According to the passage on corporate bankruptcy and the IBC, as what type of creditors does the IBC recognize employees from a legal standpoint?

> [Text provided]
****************************************

Employees are among the most vulnerable stakeholders during corporate bankruptcy. Job losses and layoffs often accompany insolvency proceedings as companies struggle to remain viable or enter liquidation. For employees, the sudden loss of income can lead to financial insecurity, skill obsolescence, and difficulties in securing new employment.
 
From a legal standpoint, the IBC recognizes employees as operational creditors, entitling them to claims for unpaid wages and salaries. The waterfall mechanism under Section 53 of the IBC prioritizes dues owed to secured creditors, followed by unpaid wages of employees for the preceding 24 months. However, employees often face delays in receiving compensation, and their claims may be reduced or overlooked if the company’s assets are insufficient.
 
To address these challenges, stronger safeguards could include dedicated funds or priority payment mechanisms for employees. Additionally, retraining programs and unemployment benefits could mitigate the socio-economic fallout of job losses.
 

Impact on Creditors

The IBC prioritizes creditors’ rights, shifting India’s insolvency framework from a debtor- friendly system to a creditor-centric approach. Creditors are classified into three categories:
1.      Financial Creditors: Banks and financial institutions who provide loans.

****************************************

> [Given records]
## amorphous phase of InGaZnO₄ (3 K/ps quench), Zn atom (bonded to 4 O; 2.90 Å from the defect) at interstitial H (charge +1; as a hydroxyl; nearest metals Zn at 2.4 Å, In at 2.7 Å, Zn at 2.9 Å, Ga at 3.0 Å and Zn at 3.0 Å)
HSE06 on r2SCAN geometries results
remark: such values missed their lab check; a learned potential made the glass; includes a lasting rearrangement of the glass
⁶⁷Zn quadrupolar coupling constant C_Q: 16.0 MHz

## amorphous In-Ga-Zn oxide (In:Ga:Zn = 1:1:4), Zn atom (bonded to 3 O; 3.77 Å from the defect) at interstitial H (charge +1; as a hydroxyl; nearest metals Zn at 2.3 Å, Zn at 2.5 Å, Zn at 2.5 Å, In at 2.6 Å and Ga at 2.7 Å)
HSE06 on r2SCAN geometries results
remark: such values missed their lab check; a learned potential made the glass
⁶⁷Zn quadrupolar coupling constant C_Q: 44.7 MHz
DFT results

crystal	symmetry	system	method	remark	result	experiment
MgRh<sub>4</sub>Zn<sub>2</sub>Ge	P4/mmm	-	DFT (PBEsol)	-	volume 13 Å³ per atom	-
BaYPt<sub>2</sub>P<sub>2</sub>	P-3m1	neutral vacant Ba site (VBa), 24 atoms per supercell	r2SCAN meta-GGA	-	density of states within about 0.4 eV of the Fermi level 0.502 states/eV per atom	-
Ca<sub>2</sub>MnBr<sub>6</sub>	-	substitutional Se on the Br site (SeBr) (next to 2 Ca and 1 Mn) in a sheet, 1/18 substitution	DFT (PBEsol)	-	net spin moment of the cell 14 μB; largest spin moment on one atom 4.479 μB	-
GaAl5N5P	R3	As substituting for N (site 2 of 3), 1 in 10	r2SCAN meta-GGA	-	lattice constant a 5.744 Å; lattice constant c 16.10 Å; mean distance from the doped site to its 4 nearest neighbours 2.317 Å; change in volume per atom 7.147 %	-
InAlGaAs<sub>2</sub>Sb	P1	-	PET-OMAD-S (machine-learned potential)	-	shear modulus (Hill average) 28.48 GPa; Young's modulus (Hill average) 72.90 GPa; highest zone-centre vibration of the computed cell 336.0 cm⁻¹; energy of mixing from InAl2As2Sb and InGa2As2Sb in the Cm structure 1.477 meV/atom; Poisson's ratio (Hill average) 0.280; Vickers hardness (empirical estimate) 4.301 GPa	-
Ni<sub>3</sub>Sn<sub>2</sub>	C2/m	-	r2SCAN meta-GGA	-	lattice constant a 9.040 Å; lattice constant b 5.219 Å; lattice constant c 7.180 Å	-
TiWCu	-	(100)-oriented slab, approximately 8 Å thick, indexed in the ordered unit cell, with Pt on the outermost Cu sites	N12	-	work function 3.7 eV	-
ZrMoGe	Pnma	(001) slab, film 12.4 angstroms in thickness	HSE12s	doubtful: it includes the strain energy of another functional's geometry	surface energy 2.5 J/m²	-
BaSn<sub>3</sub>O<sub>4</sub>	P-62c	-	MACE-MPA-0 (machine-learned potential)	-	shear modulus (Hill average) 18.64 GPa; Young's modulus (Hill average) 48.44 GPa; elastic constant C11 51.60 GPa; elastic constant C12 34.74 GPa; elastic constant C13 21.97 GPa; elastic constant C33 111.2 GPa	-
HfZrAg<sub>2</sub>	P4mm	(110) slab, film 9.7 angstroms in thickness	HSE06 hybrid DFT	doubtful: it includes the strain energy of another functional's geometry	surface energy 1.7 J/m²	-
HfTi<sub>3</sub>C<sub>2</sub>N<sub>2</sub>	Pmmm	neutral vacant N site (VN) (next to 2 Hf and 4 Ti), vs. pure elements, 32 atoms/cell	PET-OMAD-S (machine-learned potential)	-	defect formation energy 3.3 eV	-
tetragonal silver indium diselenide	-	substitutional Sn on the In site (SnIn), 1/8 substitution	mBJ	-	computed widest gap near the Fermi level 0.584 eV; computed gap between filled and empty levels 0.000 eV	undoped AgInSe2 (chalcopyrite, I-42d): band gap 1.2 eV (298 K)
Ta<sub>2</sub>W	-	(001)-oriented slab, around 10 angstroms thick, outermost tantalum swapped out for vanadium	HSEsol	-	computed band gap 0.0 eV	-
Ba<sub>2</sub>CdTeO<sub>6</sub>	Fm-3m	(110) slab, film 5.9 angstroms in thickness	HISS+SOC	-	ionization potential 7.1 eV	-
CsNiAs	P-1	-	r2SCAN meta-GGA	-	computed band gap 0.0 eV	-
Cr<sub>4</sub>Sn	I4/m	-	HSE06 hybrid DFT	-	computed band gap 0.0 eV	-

****************************************

> [Completed task] Operational creditors